Gave away two new Thomas sets, they both have spots where the engine stops as does one from last year.  Did anyone actually test this track prior to the redesigned production?

Is there a YouTube video link I can send them which shows how to crimp the ends?

Hi, I actually watched this video today - https://youtu.be/pfI7968aPhg.  I hope that helps a bit.  My goal for the copper tape was to help snug the pins that touch, I have not used any of it yet, but will try and remember to report back after I give it a go with the tape I found.

Tracker John posted:

We have two applications of foil tape discussed here.  The first is track power which can demand considerable amperage and I doubt 1/8" foil tape is suitable to feed track power unless other paths exist for power distribution.  As a quick fix for a weak Fastrack section without pulling up the track and adding decent power feeds, it should work Ok.

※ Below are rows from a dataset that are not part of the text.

Simulation summary

PET-MAD-S 1.6 (machine-learned potential) gives Ga5AlP4As2 (space group P3m1) a shear modulus (Hill average) of 45.41 GPa, a Young's modulus (Hill average) of 112.8 GPa, an elastic constant C11 of 138.3 GPa, an elastic constant C12 of 47.43 GPa, an elastic constant C13 of 26.64 GPa and an elastic constant C33 of 177.2 GPa.

PET-OMAD-S+D3(BJ) (machine-learned potential) gives CsKCa2Sb2 (space group P4mm) a shear modulus (Hill average) of 9.73 GPa, a Young's modulus (Hill average) of 25.50 GPa, an elastic constant C11 of 42.82 GPa, an elastic constant C12 of 9.88 GPa, an elastic constant C13 of 15.42 GPa and an elastic constant C33 of 34.18 GPa.

MACE-MPA-0 (machine-learned potential) gives Mg2LiAlSe4 (space group Cm) a shear modulus (Hill average) of 16.63 GPa, a Young's modulus (Hill average) of 43.70 GPa, a Poisson's ratio (Hill average) of 0.314, a longitudinal speed of sound in a polycrystal of 4.351 km/s, a transverse speed of sound in a polycrystal of 2.265 km/s and an elastic Debye temperature of 256.3 K.

rVV10 gives BaSrPb4As4 (space group P2/m) a shear modulus (Hill average) of 20.47 GPa, a Young's modulus (Hill average) of 51.31 GPa, a Poisson's ratio (Hill average) of 0.253, a longitudinal speed of sound in a polycrystal of 2.984 km/s, a transverse speed of sound in a polycrystal of 1.715 km/s and an elastic Debye temperature of 178.1 K.

SevenNet-0 (machine-learned potential) gives Ni2Zn2Ge (space group P-3m1) a shear modulus (Hill average) of 35.71 GPa, a Young's modulus (Hill average) of 97.93 GPa, an elastic constant C11 of 184.6 GPa, an elastic constant C12 of 119.3 GPa, an elastic constant C13 of 87.55 GPa and an elastic constant C33 of 184.6 GPa.

PET-OMat-S (machine-learned potential) predicts that ScGaAl3N5 (space group Imm2) has a shear modulus (Hill average) of 88.40 GPa, a Young's modulus (Hill average) of 226.5 GPa, a Poisson's ratio (Hill average) of 0.281, a longitudinal speed of sound in a polycrystal of 8.743 km/s, a transverse speed of sound in a polycrystal of 4.825 km/s and an elastic Debye temperature of 706.8 K.

PBEsol predicts that InSbSe2 (space group R-3m) has a shear modulus (Hill average) of 22.31 GPa, a Young's modulus (Hill average) of 57.75 GPa, an elastic constant C11 of 81.43 GPa, an elastic constant C12 of 27.92 GPa, an elastic constant C13 of 38.91 GPa and an elastic constant C33 of 52.48 GPa.

PET-OMat-S (machine-learned potential) gives TaPt (space group P4/nmm) a shear modulus (Hill average) of 81.52 GPa, a Young's modulus (Hill average) of 218.3 GPa, an energy relative to the P4/mmm structure of 25.98 meV/atom and a Poisson's ratio (Hill average) of 0.339.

First-principles data

BaIrNiGa (#160); MACE-MPA-0 (machine-learned potential); bulk modulus: 73 GPa
LaOs2Al2B (#123); DFT-PBEsol; bulk modulus: 161 GPa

For adding a TMCC ground plane, foil tape is a good way to stick the ground plane conductor to the underside of the track support (plywood or whatever).  Aluminum foil duct tape is OK but the 2" width is not appropriate in many situations.  Copper foil in 1/4" to 1/2" widths is easy to apply and hide.  Considering the time and effort of securing and hiding insulated wire ground plane on elevated track, I'll go with copper tape and get the job finished quickly.

 

 

Once the wire is in place under the plywood subroadbed, the plan is it will be hidden by the overlaying scenery in most places.  On the planned trestle .. still thinking about that part.  Foil would show for sure, maybe the wire can be somewhat hidden.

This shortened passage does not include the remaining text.